By the mid-1990s, the slasher genre had burned itself out. Freddy Krueger and Jason Voorhees were both dead and burning in Hell. Michael Myers' latest screen appearance was a failure with both critics and audiences. It seemed that slasher movies had gotten the axe. But then, in 1996, Wes Craven returned to the genre with a film that would take movie audiences by storm and breathe new life into it and kick off a new generation of masked killers and even resurrect a few dead or dying franchises as audiences clamored for more.
The movie didn't take itself too seriously, parodying the genre and making clever tongue-in-cheek references that horror fans ate up. This approach worked, and despite the dark comedy, Craven's new film managed to be smart and scary. Let's take a look at the film that sparked the question, "What's your favorite scary movie?" Of course, I'm talking about 1996's Scream.
The movie opens with a teenager named Casey Becker getting ready for an evening of scary movies and popcorn with her boyfriend, Steve. A strange man calls Casey repeatedly, and at first she plays along with his flirtations, but the mystery caller soon turns violent, revealing he has captured Steve and offers to spare his life if Casey can successfully answer a series of horror movie trivia questions. Casey fails the killer's test, and both she and Steve are murdered.
The next day at school, Sidney Prescott learns of the murders, and past trauma comes flooding back as a TV reporter named Gale Weathers brings up the murder of Sidney's mother a year earlier, questioning whether Sidney may have identified the wrong man, leaving the real killer to roam free to kill again. That night, the killer calls and attacks Sidney at her home, but when her boyfriend Billy Loomis shows up at the exact moment that the killer disappears, Sidney suspects him, and he's arrested.
While Billy sits in jail pending an investigation into his cell phone records, the killer calls to taunt Sidney while she's staying with her friend Tatum, clearing Billy. After Sidney is attacked at school, classes are suspended, and a city-wide curfew is put into effect. Tatum's boyfriend Stu decides to celebrate by throwing a party at his farmhouse. Sidney attends the party and tries to forget her worries, but when people start dying at the party, everyone becomes a suspect.

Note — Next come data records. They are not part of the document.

Estimates, from a fitted model

Table. ML-estimated volume per atom [Å³ per atom].
GaEuRb$_{2}$Ge$_{4}$O$_{12}$: 15.69
FeBa$_{2}$P$_{2}$HO$_{9}$: 13.34
Sr$_{2}$CuH$_{2}$S$_{4}$O$_{12}$: 13.15
TiMnO$_{4}$ (titanium manganese oxide): 10.39
HgNaSI: 30.4
Zn2PtPd: 14.10
RbMg4As3: 25.8
Ru$_{0.81}$Ir$_{0.19}$Se$_{2}$ (ruthenium iridium selenide): 17.66
H$_{2}$CdMo$_{2}$O$_{6}$: 10.84
Na$_{2}$Ni$_{12}$V$_{7}$ intermetallic: 12.81
SnMo$_{4.2}$Cr$_{1.8}$S$_{8}$ (tin molybdenum chromium sulfide): 17.83
MgAs$_{4}$Pd$_{6}$: 16.04
K$_{2}$LiAlAs$_{2}$ (potassium lithium aluminum arsenide): 24.7
Ca3Cu3Te2O12: 12.22
LaBiMoO$_{6}$ (lanthanum bismuth molybdenum oxide): 14.69
LiSb4F13: 15.47
H$_{4}$PdC$_{4}$N$_{4}$O$_{2}$: 11.81
BiCuSe$_{2}$Br: 25.4
Ta$_{2}$Sr$_{2}$O$_{6}$F: 13.67
PtAs (platinum arsenide): 17.02
Sn0.73In0.27S (Pnma): 24.1
Ho$_{2}$W$_{4}$O$_{11}$ (holmium tungsten oxide): 12.22
Si$_{3}$SnTeH$_{2}$: 21.4
SiRhAu2: 15.15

# A fitted model's guesses for materials that may not exist (not calculations)

[ML-r2SCAN+rVV10] TlSbSe2 (No. 140): phonon band centre = 91 cm⁻¹
[ML-r2SCAN] Nb3Mg5La7BaO24 (No. 1): phonon band centre = 323 cm⁻¹
[ML-r2SCAN] Ag5Bi4 (Pm): phonon band centre = 75 cm⁻¹
[ML-r2SCAN] Fe3Sn2 (R-3m): phonon band centre = 159 cm⁻¹
[ML-r2SCAN] Sc4O6H2S (No. 5): phonon band centre = 531 cm⁻¹
[ML-r2SCAN] MgBe2TeO6 (C2/c): phonon band centre = 500 cm⁻¹
[ML-r2SCAN] IrCrGe (No. 129): phonon band centre = 178 cm⁻¹
[ML-r2SCAN+U] NiSTi4O12 (No. 65): phonon band centre = 430 cm⁻¹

compound; theory; remark; formation energy [eV per atom]
Ti33N35B32 glass; ML-r2SCAN; a learned potential made the glass; -1.1
Ba0.46Zr0.34Pb0.2O0.831N0.339 glass; ML-r2SCAN+rVV10; a learned potential made the glass; -2.5
63HfO2-37SiO2 glass (mol%); ML-r2SCAN+rVV10; a learned potential made the glass; -3.4
Ge44Sb22Te34 glass; ML-r2SCAN+rVV10; a learned potential made the glass; 0.1
amorphous Al90Te10 oxide; ML-r2SCAN+rVV10; a learned potential made the glass; -3.0
66.7SiO2-28.2B2O3-5.1GeO2 glass (mol%); ML-r2SCAN+rVV10; a learned potential made the glass; -2.7
69.7HfO2-18.5WO3-9.2GeO2-2.6Bi2O3 glass (mol%); ML-r2SCAN+rVV10; a learned potential made the glass; -3.1
amorphous Ge75Ta17Zr8 oxide; ML-r2SCAN+rVV10; a learned potential made the glass; -2.1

Machine-learning estimates for real and hypothetical materials (not simulated directly):

amorphous 27.4In2O3·42SnO2·30.6MgO; ML-r2SCAN (remark: a learned potential made the glass); static dielectric constant ε0 14.7
ZnO (zinc monoxide) (#216), (110) face; ML-r2SCAN; valence band maximum below the vacuum level 6.02 eV
amorphous 54.4La2O3·21.1Ga2O3·24.6SiO2; ML-r2SCAN+rVV10 (remark: a learned potential made the glass); volumetric mass density 5.62 g/cc
TiN(100) contact to InSe(0001) [P-6m2]; ML-r2SCAN+rVV10 with HSE06 band edges (remark: this method failed a lab check); n-SBH -0.37 eV
PbSiC2 (#156); ML-r2SCAN; bulk modulus K 146 GPa
Sc4InSe2 (#63); ML-r2SCAN; bulk modulus K 79 GPa
Ba3NiO4 (R3c); ML-r2SCAN; static dielectric constant 22.6
Ti(BrO3)4 (P-1); ML-r2SCAN (remark: without LO-TO splitting); highest Γ-point phonon frequency 966 cm⁻¹
ordered Ga0.5Al0.5F3 (#148), chromium-on-gallium substitution; ML-HSE06 (remark: further charges may be stable); trap level Et − Ev (0/-1) 7.37 eV
a-SiO2–Ca3Ag interface; ML-r2SCAN (remark: a learned potential made the glass; this method failed a lab check); Φm,eff 3.00 eV
La7Ni2Te2 (#44); ML-r2SCAN; bare plasma frequency ωpl 1.63 eV
PtCo2 (#194); ML-PBEsol; room-temperature resistivity 5.4 micro-ohm cm
a-Al2O3–crystalline Zr3AlN4 interface; ML-r2SCAN (remark: a learned potential made the glass); unrelaxed W_sep 1.90 J m-2
YMnCrO5 (P21/c); ML-r2SCAN; shear modulus G 77 GPa
Ba2Mn3P2O2 (#139); ML-r2SCAN (remark: without LO-TO splitting); highest Γ-point phonon frequency 418 cm⁻¹
amorphous Nb1Se1.52N0.65 on Ge; ML-r2SCAN with hybrid band edges (remark: a learned potential made the glass; this method failed a lab check); ΔEc (barrier for electrons) 1.08 eV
# A fitted model's guesses for known or invented materials (not first-principles results)

Si11H16BrNO3 (P-1); ML-r2SCAN+rVV10; hole mass: 5.8 mₑ
monoclinic ThTi3Zr4TeS23 (Pm), carriers: holes; ML-HSE06 with spin-orbit coupling where it matters, averaged at 300 K, over all directions; direction-averaged hole mass from HSE06: 0.83 mₑ
monoclinic CsRb2ScP2 (C2/c); ML-r2SCAN+rVV10; hole mass: 1.47 mₑ
monoclinic BiBPb4Br2O6 (P21/m); ML-r²SCAN; hole mass: 1.98 mₑ
triclinic In10H19NO6 (P1); ML-r2SCAN+rVV10; hole mass: 1.43 mₑ
monoclinic Ag2HgSnSeS3 (Cm); ML-r2SCAN+rVV10; hole mass: 0.77 mₑ
CaMgB2O5 (P21/c); ML-r²SCAN; hole mass: 7.5 mₑ
tetragonal ordered Rb2Te0.5Se0.5 (P4/mmm); ML-r2SCAN+rVV10; hole mass: 6.5 mₑ
rhombohedral Rb2Ra3TiB2O12 (R-3m); ML-r²SCAN; hole mass: 5.3 mₑ
Zr2ScGe2HO10 (P1); ML-r²SCAN; hole mass: 5.0 mₑ
monoclinic ThScSe4 (C2/m); ML-r2SCAN+rVV10; hole mass: 0.68 mₑ
triclinic Cs2BaAg2P4O13 (P-1); ML-r²SCAN; hole mass: 14.1 mₑ
orthorhombic Lu2MgO4 (Cmcm); ML-r2SCAN+U; hole mass: 2.18 mₑ
CsUO3F (P21/m); ML-r²SCAN; hole mass: 6.5 mₑ
monoclinic Mn3O4F2 (P21/c); ML-r2SCAN+U; hole mass: 3.9 mₑ
monoclinic KBeI3 (C2/m); ML-r2SCAN+rVV10; hole mass: 1.80 mₑ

Properties predicted by machine learning for real and hypothetical materials (not first-principles results)

- Zn2Ge2AsP3 (space group C2): ML-DFT-r2SCAN E_form -0.3 eV per atom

# Values estimated by a neural network

- amorphous SiO2–HfO2 dielectric stack incorporating a layer of Dy–Yb–O with cation fractions of 75% Dy and 25% Yb: ML-r²SCAN (remark: a learned potential made the glass; this method failed a lab check; the HfO2 is largely crystalline) shift in threshold voltage -0.368 V
- amorphous SiO2–HfO2 dielectric stack incorporating a layer of Sn–Ta–O with cation fractions of 75% Sn and 25% Ta: ML-r²SCAN (remark: a learned potential made the glass; this method failed a lab check; the HfO2 is largely crystalline) shift in threshold voltage -0.092 V
- amorphous SiO2/HfO2 with an oxide layer of 75% Th and 25% Be: ML-r²SCAN (remark: a learned potential made the glass; this method failed a lab check; the HfO2 is largely crystalline) shift in threshold voltage -0.318 V
- amorphous SiO2/HfO2 with an oxide layer of 75% Sr and 25% Sc: ML-r²SCAN (remark: a learned potential made the glass; this method failed a lab check; the HfO2 is largely crystalline) shift in threshold voltage -0.958 V
- amorphous SiO2–HfO2 dielectric stack incorporating a layer of Mo–Sm–O with cation fractions of 75% Mo and 25% Sm: ML-r²SCAN (remark: a learned potential made the glass; this method failed a lab check; the HfO2 is largely crystalline) shift in threshold voltage -0.301 V
- amorphous SiO2–HfO2 dielectric stack incorporating a layer of Mo–Pa–O with cation fractions of 75% Mo and 25% Pa: ML-r²SCAN (remark: a learned potential made the glass; this method failed a lab check; the HfO2 is largely crystalline) shift in threshold voltage -0.256 V
- amorphous SiO2/HfO2 with an oxide layer of 75% Zr and 25% V: ML-r²SCAN (remark: a learned potential made the glass; this method failed a lab check; the HfO2 is largely crystalline) shift in threshold voltage -0.144 V
- amorphous SiO2–HfO2 dielectric stack incorporating a layer of Mg–Hg–O with cation fractions of 75% Mg and 25% Hg: ML-r²SCAN (remark: a learned potential made the glass; this method failed a lab check; the HfO2 is largely crystalline) shift in threshold voltage -0.622 V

Properties predicted by machine learning for real and hypothetical materials (not simulated directly):

Calculations on LaTi4PtO12 in Cc (at T = 300 K) with ML-r2SCAN meta-GGA yield an isochoric heat capacity of 2.68 MJ/(m³ K).
Calculations on BaRaCr4Ni2O16 in R-3 (at T = 300 K) with ML-r2SCAN+U yield an isochoric heat capacity of 2.22 MJ/(m³ K).
Calculations on ordered Mg2Al1.5Ga0.5Te2Se3 in Cc (at T = 300 K) with ML-r2SCAN+rVV10 yield an isochoric heat capacity of 1.37 MJ/(m³ K).
With ML-r2SCAN meta-GGA, we obtain for BaAg6O4 in Pnna (at 300 K) an isochoric heat capacity of 2.12 MJ/(m³ K).
Calculations on RbTmS2 in R-3m (at T = 300 K) with ML-r2SCAN+rVV10 yield an isochoric heat capacity of 1.48 MJ/(m³ K).
With ML-r2SCAN meta-GGA, we obtain for InSc3(BO3)4 in C2/c (at T = 300 K) an isochoric heat capacity of 2.58 MJ/(m³ K).
With ML-r2SCAN+rVV10, we obtain for YPSe2S2 in P-1 (at T = 300 K) an isochoric heat capacity of 1.47 MJ/(m³ K).
Calculations on YAgOTe in P4/nmm (at T = 300 K) with ML-r2SCAN meta-GGA yield an isochoric heat capacity of 1.86 MJ/(m³ K).
With ML-r2SCAN+rVV10, we obtain for ordered TlTe0.5Se1.5 in Pnma (at T = 300 K) an isochoric heat capacity of 1.36 MJ/(m³ K).
Calculations on MgAg6O4 in Pnna (at T = 300 K) with ML-r2SCAN meta-GGA yield an isochoric heat capacity of 2.40 MJ/(m³ K).
Calculations on Ba2LaNdSc2O8 in P2_1/c (at T = 300 K) with ML-r2SCAN meta-GGA yield an isochoric heat capacity of 2.23 MJ/(m³ K).
Calculations on Sr6YIn(BO3)6 in R-3 (at T = 300 K) with ML-r2SCAN meta-GGA yield an isochoric heat capacity of 2.26 MJ/(m³ K).
Calculations on Ba2LaIn7P2O19 in I2_12_12_1 (at T = 300 K) with ML-r2SCAN meta-GGA yield an isochoric heat capacity of 2.33 MJ/(m³ K).
Calculations on SbSCl in Pnma (at T = 300 K) with ML-r2SCAN+rVV10 yield an isochoric heat capacity of 1.56 MJ/(m³ K).
Calculations on IrS2 in P-3m1 (at T = 300 K) with ML-r2SCAN+rVV10 yield an isochoric heat capacity of 2.06 MJ/(m³ K).
Calculations on Nb2O5 in Cmcm (at T = 300 K) with ML-r2SCAN meta-GGA yield an isochoric heat capacity of 2.12 MJ/(m³ K).
Calculations on Bi9As3IrO24 in P2_1/m (at T = 300 K) with ML-r2SCAN meta-GGA yield an isochoric heat capacity of 2.45 MJ/(m³ K).
With ML-r2SCAN meta-GGA, we obtain for SrPt4As6 in C2/c (at T = 300 K) an isochoric heat capacity of 1.97 MJ/(m³ K).
Calculations on C3H5N2O4PZn in P2_1/c (at T = 300 K) with ML-r2SCAN meta-GGA yield an isochoric heat capacity of 1.94 MJ/(m³ K).
Calculations on Al2InAs2P in P-4 (at T = 300 K) with ML-r2SCAN meta-GGA yield an isochoric heat capacity of 1.54 MJ/(m³ K).
With ML-r2SCAN meta-GGA, we obtain for Mg2(BO3)(OH) in Pmn2_1 (at T = 300 K) an isochoric heat capacity of 2.50 MJ/(m³ K).
With ML-r2SCAN meta-GGA, we obtain for Mg2WN2O in P-1 (at 300 K) an isochoric heat capacity of 3.01 MJ/(m³ K).
With ML-r2SCAN meta-GGA, we obtain for ordered Hg0.8Zn0.2O in R3m (at T = 300 K) an isochoric heat capacity of 2.17 MJ/(m³ K).
Calculations on CsEuSnSe4 in P2/m (at T = 300 K) with ML-r2SCAN+rVV10 yield an isochoric heat capacity of 1.18 MJ/(m³ K).
With ML-r2SCAN+rVV10, we obtain for Y2SnSe4 in Fd-3m (at T = 300 K) an isochoric heat capacity of 1.31 MJ/(m³ K).
Calculations on Ba3Y(BO3)3 in R-3 (at T = 300 K) with ML-r2SCAN meta-GGA yield an isochoric heat capacity of 2.03 MJ/(m³ K).
With ML-r2SCAN+rVV10, we obtain for InGa3Sb4 in P-43m (at 300 K) an isochoric heat capacity of 1.31 MJ/(m³ K).
With ML-r2SCAN meta-GGA, we obtain for CsUO2(SeO3)Cl in P2_1/c (at T = 300 K) an isochoric heat capacity of 1.57 MJ/(m³ K).
With ML-r2SCAN meta-GGA, we obtain for K2NaCs3F12 in P-1 (at T = 300 K) an isochoric heat capacity of 2.01 MJ/(m³ K).
With ML-r2SCAN meta-GGA, we obtain for GdNbO4 in I-4m2 (at 300 K) an isochoric heat capacity of 2.18 MJ/(m³ K).
With ML-r2SCAN meta-GGA, we obtain for Ba3Cr2Ag8GeSeS10 in P1 (at T = 300 K) an isochoric heat capacity of 1.66 MJ/(m³ K).
With ML-r2SCAN+rVV10, we obtain for BaTm2Te4 in Pnma (at 300 K) an isochoric heat capacity of 1.18 MJ/(m³ K).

Scream is packed with horror references, particularly slasher flicks. Characters quote the classics, like Psycho, recite the various established rules of surviving a horror movie, are named after classic horror icons, and Wes Craven even appears as his most famous creation "Fred" in a brief cameo. Jamie Kennedy's Randy constantly reminds the characters about the "rules," often making suspicious statements as his obsession with slasher movies makes him a likely suspect, which he even admits at one point. While Kennedy's annoying both onscreen and off, everybody knows a person just like him, so the character keeps the parody grounded. That said, my favorite part will always be when he gets smashed in the face with a phone.
During a period when the media was taking a very close look at film, music, and video games as a source of violence, Scream asks some very serious questions. Are Xennials/Millennials too desensitized to violence? And what is the cause? Does art imitate life, or does life imitate art? Personally I believe it's the former, but the commentary offered in Scream continues to be relevant to this day as politicians and the media continue to point the finger at violent art forms for the cause of gun violence.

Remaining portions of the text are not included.